Parenting as a sex worker was a miracle for me until the floor fell from under my feet and my ex tried to use my job to take my son. Sheer terror. I was lucky the judge just looked at my ex nonplussed and asked, “Why should I care how she makes her money?” But other sex worker moms I know are far less fortunate. When I kicked my abusive husband out of the house, I had to agree to no child support–otherwise he said he would get custody of my son. He’s trust funder and an attorney and I had nothing. I wasn’t going to chance it by insisting on child support.
All I wanted to do that first year free of him was take my four year old to Disneyland. He has cerebral palsy and autism and nothing engaged him more than Mickey Mouse back then. I began escorting. I was embarrassed at first: 40 years-old with a Master’s degree escorting.
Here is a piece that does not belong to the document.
"550 to 600 °C", "at_400_°C_where_the_cycles_give_no_growth": {"left_on_each_nm2": {"O*": 16, "Si*": 7.6, "SiO*": 2.8, "H*": 0.13}, "most_limiting_step": "None was confirmed. Making WOF4* + Si* → WOF3* + SiF* ten times faster both ways raises the growth a few cycles later from 4.3e-11 to 7.8e-10, the most of 38 tried that pile up no residue, but that gain fades. Over the last 20 of 200 more cycles the mean growth is about 0 with that haste, and about 0 without. No other step was followed so long."}}, "RPBE": {"outcomes": {"50 to 250 °C": "no growth of WSi2", "275 to 650 °C": "no growth of WSi2, with solid C favoured"}, "°C": [100, 150, 200, 250, 300, 350, 400], "W in a cycle": [0, 0, 0, 0, 0, 0, 0], "Si in a cycle": [0, 0, 0, 0, 0, 0, 0], "W from the precursor alone": [0, 0, 0, 0, 0, 0, 0], "still_changing_in_the_last_cycle": "425 to 450 °C", "at_400_°C_where_the_cycles_give_no_growth": {"left_on_each_nm2": {"Si*": 5.1, "CH*": 2.4, "H*": 0.14}, "most_limiting_step": "WOF4* → WOF3* + F*, in the dose and purge of WOF4. Its barrier on the bare face is 0.45 eV. Made ten times faster both ways, it raises the growth a few cycles later from 0.0025 to 0.023, the most of 16 tried that pile up no residue. Over the last 20 of 200 more cycles the mean growth is 0.023 with that haste, and 0.0026 without."}}, "rev-vdW-DF2, if every adsorbate crowds every other": {"50 to 325 °C": "no growth of WSi2, with solid SiO2 favoured", "350 to 625 °C": "no growth of WSi2", "650 °C": "self-limited growth; a dose converts or removes nearly all of the main solid within reach, so the amounts may depend on that assumed depth"}, "rev-vdW-DF2, if a metal atom can join or leave the film with one halogen, as at a kink": {"50 to 175 °C": "no growth of WSi2, with solid SiO2 favoured", "200 to 275 °C": "no growth of WSi2, with solid C favoured", "300 to 550 °C": "no growth of WSi2, with solid SiO2 favoured", "575 to 650 °C": "self-limited growth; a dose converts or removes nearly all of the main solid within reach, so the amounts may depend on that assumed depth"}}, "one_simulated_cycle": {"about": "Cycle 4 of rev-vdW-DF2's simulation at 575 °C, on each nm². Only the largest amounts are given.", "doses": [{"dose": "WOF4", "gases_given_off_less_taken_up": {"SiF2(g)": 25, "WOF4(g)": -16, "CO(g)": 5.5, "WO2F2(g)": 3.3, "H2(g)": 1.1, "WOF3(g)": 0.097, "HF(g)": 0.05}, "left_after_its_purge": {"F*": 4.3, "O*": 3.2}, "change_in_solids": {"W(s)": 17, "WSi2(s)": -5.0}}, {"dose": "SiH3CH3", "gases_given_off_less_taken_up": {"H2(g)": 89, "SiH3CH3(g)": -52, "CH3(g)": 42, "CO(g)": 3.1, "SiF2(g)": 2.0, "CH4(g)": 0.19, "SiF3CH3(g)": 0.061}, "left_after_its_purge": {"Si*": 15, "C*": 3.3, "CH*": 2.2}, "change_in_solids": {"WSi2(s)": 17, "W(s)": -17}}]}, "simulated_window_up_to_400_°C": {"rev-vdW-DF2": "none", "r²SCAN+rVV10": "none", "optB88-vdW": "none", "RPBE": "none", "agreement": "No functional has one.", "rev-vdW-DF2, if every adsorbate crowds every other": "none", "rev-vdW-DF2, if a metal atom can join or leave the film with one halogen, as at a kink": "none", "solids_within_a_cycle": "At 575 °C rev-vdW-DF2 favours solid C after SiH3CH3, by 1.13 eV an atom. The model keeps such atoms on top, for another dose to remove, so a real film may be less pure, or that solid."}}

But soon I had enough money and we drove to California and stayed in a cute hotel near the park and I let him buy every single stuffed toy he wanted and we took pictures with all the characters and it was sheer bliss. I could take care of my family without a dime from my abuser. Life was beautiful. So that’s why I went back to sex work and that’s why other women are sex workers. We take the risk because the rewards are so great. That the system would punish us for that is beyond cruel.
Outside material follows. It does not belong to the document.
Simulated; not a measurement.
{"formula": "CaCo2As2", "space_group": "P4/nmm", "property": "Bader charges", "method": {"name": "r²SCAN, with Bader's analysis of the density", "program": "our DFT code", "known_error": "In our tests on over 100 crystals, our DFT code's and VASP's mean charges of an element differed by 0.01 e in the median, and by about 0.3 e at most, in perchlorates, where our DFT code's match a calculation with all the electrons."}, "notes": ["Sites are numbered by element in the order of the structure's list, and are given only where an element's atoms differ by 0.05 e or more.", "A Bader charge is not an oxidation state: in a salt it's usually smaller, and in an alloy it also counts how the atoms share the space.", "Our own script averages the atoms' charges, and gives any maximum of the density on a bond between two like atoms of a non-metal or metalloid to those atoms.", "Electrons between the atoms, as in an electride, count as an atom's unless the density has a maximum there.", "The remaining notes are on the crystal's structure and ground state.", "r²SCAN puts the magnetic metals Cr, Fe and Co too low in energy beside many of their compounds, so one that has been made can seem unstable, most of all where that element is among its competing phases.", "r²SCAN can give a metal moments that are too large, or that the real one lacks, and can choose the wrong order."], "caution": "The crystal's structure or ground state is in some doubt; see the notes after the results.", "structure": {"origin_choice": 2, "cell": {"a": 4.098, "c": 9.597}, "sites": [["Ca", "2c", 0.25, 0.25, 0.257], ["Co", "2a", 0.75, 0.25, 0], ["Co", "2c", 0.25, 0.25, 0.6136], ["As", "2b", 0.75, 0.25, 0.5], ["As", "2c", 0.25, 0.25, 0.8587]], "relaxed_in": "r²SCAN", "starting_structure": "a calculated one from the Open Quantum Materials Database"}, "values": {"mean_charges_e": {"Ca": 1.39, "Co": 0.0, "As": -0.69}, "charges_of_unlike_sites_e": {"Co1": 0.15, "Co2": -0.16, "As1": -0.45, "As2": -0.94}, "mean_basin_volumes_Å3": {"Ca": 12.8, "Co": 13.6, "As": 20.3}}, "ground_state": {"method": "r²SCAN", "program": "our DFT code", "energy_above_hull_meV_per_atom": 63, "magnetic_order": "antiferromagnetic"}, "notes_on_the_results": {"notes": ["The remaining notes are on the crystal's structure and ground state.", "Another structure of this formula, one from the Materials Project in space group I4/mmm, lies 62 meV per atom below the crystal.", "In its magnetic order, a distortion strains the crystal by up to 0.4%, which is averaged out in the structure that is given."]}, "run_times": {"this_property": ["Our DFT code, r²SCAN single point with Bader charges (20 atoms, 288 k-points, spin-polarised): 1.8 min on 16 vCPUs (AMD EPYC)."]}}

-Juliana Piccillo, a filmmaker, former AP journalist and one of the sex worker parents involved in the Red Umbrella Babies Collective
Desiree Alliance supports all mothers and families on this day. We also wish to acknowledge the mothers and families that have been forced into unjust systems due to stigma and who do not have the luxury of celebrating children and families today. We work towards a unified front so that sex work will be decriminalized and families will be reunited.
-Cris Sardina, Executive Director at Desiree Alliance
Tomorrow is Mother’s day. I remember last year clearly. My partner got me beautiful flowers and my son surprised me with beautiful flowers. We went out for a low-key burger and some hanging out outside. I got to spend time with the two people I love the most. This year is going to be different. My ex is “letting me” (how noble) pick my son up for 2 hours. Then I won’t get to see him for a week.
We have such limited time tomorrow that we will most likely pick something up to eat and go hang out outside at a park. I am glad I will get to see him, there’s a lot of mother’s out there who want to see their children tomorrow and won’t be able to, so for that I am privileged. And for those who cannot see their child(ren) tomorrow, I am there for you.